Can this method be also right?
\(\displaystyle \L \;[1]5x\,-\,y\,=\,2\)Yes
\(\displaystyle \L \;[2]-y\,=\,2\,-\,5x\)Yes
\(\displaystyle \L \;[3]y\,=\,-(2\,-\,5x)\,=\,5x\,-\,2\)No because you are distributing the negative but the 2 has no negative. If you wanted to make the right side negative you would have to multiply both sides of the equation by a negative number.
So on step [2] lets divide both sides by negative 1:\(\displaystyle \L \;[4]y\,=\,5x\,-\,2\)
That is what you got but your steps weren't correct.
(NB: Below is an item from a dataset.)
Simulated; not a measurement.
{"series": "Co through openings in monolayer InSe", "what_changes": "the opening", "about": "These values are gathered from the members' own records, and the series may have further members that aren't given here. A pair of members is compared in the methods that have both. The methods disagree on it if two put it in opposite orders, each by more than any stated margin, and it's otherwise too close to tell if one is within that margin. Signs are counted likewise. A percentage is null where the mean size is within the margin. Agreement between methods doesn't show that they're right.", "quantities": [{"quantity": "the barrier for one neutral atom to pass through, from where it lands on the upper face (0 where it falls into the opening; a low one can hide a deep trap, as it leaves out the energy to get away), in eV", "methods_and_checks": ["Plane-wave PAW DFT in our DFT code, on a neutral, free-standing sheet. r²SCAN+rVV10 (in TaS₂ and NbS₂, rev-vdW-DF2) relaxed the minima and paths, which the learned potential PET-MAD-S 1.6 proposed, and the other functionals are single points at its structures. The barriers are unchecked, as we found no measured one for a metal's passage through a known opening. Against related measurements, mostly on supported sheets or bulk crystals, r²SCAN+rVV10 missed two of our marks. Taking a top under the free atom's energy plus 0.3 eV as passable, it gave 4 of 5 reported outcomes (3 of them inferred with DFT's help), but not the only one that was blocked, Au at bilayer silica. For K on graphene it gave a binding 46% (0.46 eV) stronger, and a height just over 7% lower, than those on graphite, against marks of 25% and 7%. It met our marks on 6 bond lengths in graphene's holes (1.2% off on average; 4 are EXAFS fits of N-doped carbon powders) and on adatoms' sites and magnetism (5 of 6 right, but not Co's site). The search can miss a lower path or minimum. A second one, with other random starts and twice the effort, moved 5 of 58 random cases' barriers by over 0.1 eV: one down by 0.4 eV (53%), and four up by 8 to 14%. Another learned potential led DFT to a barrier over 0.1 eV lower in 2 of 27 (by 4 to 5%), and to such a deeper minimum in 1 of 28 (by 7% of its binding). Cells about twice as large moved 10 barriers by 0.05 eV on average (1.5% of their mean, but 45% of the smallest), and their binding energies by up to 7%, though the cases that depend most on the k-mesh weren't among them. In 4 cases VASP, on the same structures, differed by up to 0.02 eV in the barrier (at most 8%) and up to 0.13 eV in the binding energy (29% of that one)."], "members": [{"member": "no defect", "note": "A trap lies on the path, out of which the atom has to climb about 1.1 eV in r²SCAN+rVV10, more than the barrier from above.", "r²SCAN+rVV10": 0.6, "HSE06+rVV10": 0.54, "rev-vdW-DF2": 0.51, "RPBE": 0.62}]}, {"quantity": "the atom's binding energy in the deepest minimum that was found at the opening with the sheet's atoms in their places, from the free atom (positive where it binds), in eV", "methods_and_checks": ["Plane-wave PAW DFT in our DFT code, on a neutral, free-standing sheet. r²SCAN+rVV10 (in TaS₂ and NbS₂, rev-vdW-DF2) relaxed the minima and paths, which the learned potential PET-MAD-S 1.6 proposed, and the other functionals are single points at its structures. The barriers are unchecked, as we found no measured one for a metal's passage through a known opening. Against related measurements, mostly on supported sheets or bulk crystals, r²SCAN+rVV10 missed two of our marks. Taking a top under the free atom's energy plus 0.3 eV as passable, it gave 4 of 5 reported outcomes (3 of them inferred with DFT's help), but not the only one that was blocked, Au at bilayer silica. For K on graphene it gave a binding 46% (0.46 eV) stronger, and a height just over 7% lower, than those on graphite, against marks of 25% and 7%. It met our marks on 6 bond lengths in graphene's holes (1.2% off on average; 4 are EXAFS fits of N-doped carbon powders) and on adatoms' sites and magnetism (5 of 6 right, but not Co's site). The search can miss a lower path or minimum. A second one, with other random starts and twice the effort, moved 5 of 58 random cases' barriers by over 0.1 eV: one down by 0.4 eV (53%), and four up by 8 to 14%. Another learned potential led DFT to a barrier over 0.1 eV lower in 2 of 27 (by 4 to 5%), and to such a deeper minimum in 1 of 28 (by 7% of its binding). Cells about twice as large moved 10 barriers by 0.05 eV on average (1.5% of their mean, but 45% of the smallest), and their binding energies by up to 7%, though the cases that depend most on the k-mesh weren't among them. In 4 cases VASP, on the same structures, differed by up to 0.02 eV in the barrier (at most 8%) and up to 0.13 eV in the binding energy (29% of that one)."], "members": [{"member": "no defect", "r²SCAN+rVV10": 3.04, "HSE06+rVV10": 2.19, "rev-vdW-DF2": 3.36, "RPBE": 2.59}]}]}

\(\displaystyle \L \;y\,=\,5x\,-\,2\) or \(\displaystyle x\,=\,2\,+\,y\,/5\,\)
.....
No. Once we got this equation we switch the x and y... NOT solve for x. When we switch the
x and y we then solve for y.
\(\displaystyle \L
\begin{array}{l}
[4]\underbrace y_{} = 5\underbrace x_{} - 2 \\
[5]\underbrace x_{} = 5\underbrace y_{} - 2 \\
\end{array}\)
Now solve [5] for y.